**SUPPLIED TEXT**

There are two clips on YouTube- the German commentary version (this is filmed in Berlin) is longer, with two separate chinlocks being clipped into one.

They do simple stuff to begin, actually getting a reaction since foreign fans will pop for EVERYTHING- Pug gets a cross-body and controls the arm. Sincere slaps him as a reversal, getting Pug all heated up, but he ignores an eyepoke and slaps him back. Belly-to-belly gets two, but Sincere reverses a corner whip and hits a powerslam & Vader Bomb-style elbowdrop for two with an arrogant cover. Clothesline gets two and he hits a chinlock as the crowd cheers… FOR A PORTEAU COMEBACK. Sal keeps on him with assorted basics (jawjackers, etc.), and hits a sleeper but Pug hits a Japanese-style backdrop suplex as Jim Cornette really sings his accolades on commentary re: technique and strength. That’s interesting. Porteau avoids a comeback with an inside cradle and hits a dropkick, but goes for a clothesline and Sincere catches him with Sincerely Yours (full-nelson slam) for the pin at (7:49, other version clipped to 4:54). Ooh, rough luck, kid.

Rating: *3/4 (decent little mini-match, kept very basic- both guys looked fine, if a bit bland, and the finish was good. Original version is actually a little worse since the clipped out stuff was meandering and had an extra-long chinlock)

**WORK INSTRUCTION**
According to the wrestling match review, what move does Sincere use to get the pin?

**STORED DATA**
Relaxed surfaces of Zr2CN (R-3m)

Miller indices refer to the conventional cell with roughly a = 3.3 Å, c = 16.1 Å. A slab's termination, or an adsorbate's site, needn't be the most stable one. Unless it was free, the lattice is the bulk crystal's, which may come from another functional.

A (10-14) slab with OH added as an adsorbate (8 C, 1 H, 8 N, 1 O and 16 Zr atoms), relaxed in RPBE with the first 16 atoms held:
34
Lattice="6.615 0 0 0 6.618 0 0 0 22.0366" pbc="T T F"
N 1.654 1.664 6.275
N 4.961 1.664 6.275
C 1.654 4.951 6.261
C 4.961 4.951 6.261
Zr 0 3.317 6.388
Zr 3.308 3.317 6.388
Zr 0 6.612 6.36
Zr 3.308 6.612 6.36
N 0 3.308 8.522
N 3.308 3.308 8.522
Zr 1.654 1.629 8.634
Zr 4.961 1.629 8.634
Zr 1.654 4.99 8.632
Zr 4.961 4.99 8.632
C 0 6.615 8.552
C 3.308 6.615 8.552
Zr 0.019 0 10.919
Zr 0.026 3.305 10.934
Zr 3.284 3.303 10.934
Zr 3.287 6.617 10.917
C 1.654 1.658 10.987
C 4.962 1.658 10.973
N 1.653 4.956 10.974
N 4.961 4.956 11.017
Zr 1.655 1.642 13.185
Zr 4.961 1.653 13.165
Zr 4.96 4.953 13.158
N 3.32 6.612 13.234
N 6.597 6.616 13.227
C 3.32 3.301 13.266
C 6.608 3.307 13.277
Zr 1.653 4.948 13.54
O 1.674 5.155 15.531
H 1.321 4.653 16.274

A (10-14) slab with OH added as an adsorbate (8 C, 1 H, 8 N, 1 O and 16 Zr atoms), relaxed in RPBE with the first 16 atoms held:
34
Lattice="6.615 0 0 0 6.618 0 0 0 22.0366" pbc="T T F"
N 1.654 1.664 6.275
N 4.961 1.664 6.275
C 1.654 4.951 6.261
C 4.961 4.951 6.261
Zr 0 3.317 6.388
Zr 3.308 3.317 6.388
Zr 0 6.612 6.36
Zr 3.308 6.612 6.36
N 0 3.308 8.522
N 3.308 3.308 8.522
Zr 1.654 1.629 8.634
Zr 4.961 1.629 8.634
Zr 1.654 4.99 8.632
Zr 4.961 4.99 8.632
C 0 6.615 8.552
C 3.308 6.615 8.552
Zr 0.017 0.02 10.92
Zr 3.289 0.02 10.915
Zr 0.033 3.288 10.929
Zr 3.278 3.287 10.926
C 1.654 1.654 11.023
C 4.962 1.664 10.96
N 4.962 4.954 10.991
N 1.653 4.959 11.052
Zr 4.961 1.639 13.146
Zr 4.96 4.963 13.123
N 3.426 6.603 13.116
N 6.479 6.605 13.133
Zr 1.663 1.61 13.316
C 0.032 3.313 13.314
C 3.28 3.31 13.303
Zr 1.664 4.976 13.336
O 1.719 6.488 15.035
H 0.887 6.486 15.54

A (10-14) slab (8 C, 8 N and 16 Zr atoms), relaxed in RPBE with the first 16 atoms held:
32
Lattice="6.615 0 0 0 6.618 0 0 0 22.0366" pbc="T T F"
N 1.654 1.664 6.275
N 4.961 1.664 6.275
C 1.654 4.951 6.261
C 4.961 4.951 6.261
Zr 0 3.317 6.388
Zr 3.308 3.317 6.388
Zr 0 6.612 6.36
Zr 3.308 6.612 6.36
N 0 3.308 8.522
N 3.308 3.308 8.522
Zr 1.654 1.629 8.634
Zr 4.961 1.629 8.634
Zr 1.654 4.99 8.632
Zr 4.961 4.99 8.632
C 0 6.615 8.552
C 3.308 6.615 8.552
Zr 0.001 0.023 10.899
Zr 3.307 0.023 10.899
Zr 0.001 3.283 10.9
Zr 3.307 3.283 10.901
C 1.654 1.658 10.985
C 4.961 1.657 10.985
N 1.654 4.962 11.021
N 4.962 4.962 11.019
Zr 4.963 4.955 13.15
Zr 1.653 1.66 13.174
Zr 4.963 1.658 13.174
Zr 1.653 4.954 13.151
C 0 3.321 13.278
C 3.308 3.32 13.281
N 0.001 6.607 13.265
N 3.308 6.608 13.266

**WORKED SOLUTION**
Sincerely Yours, a full-nelson slam.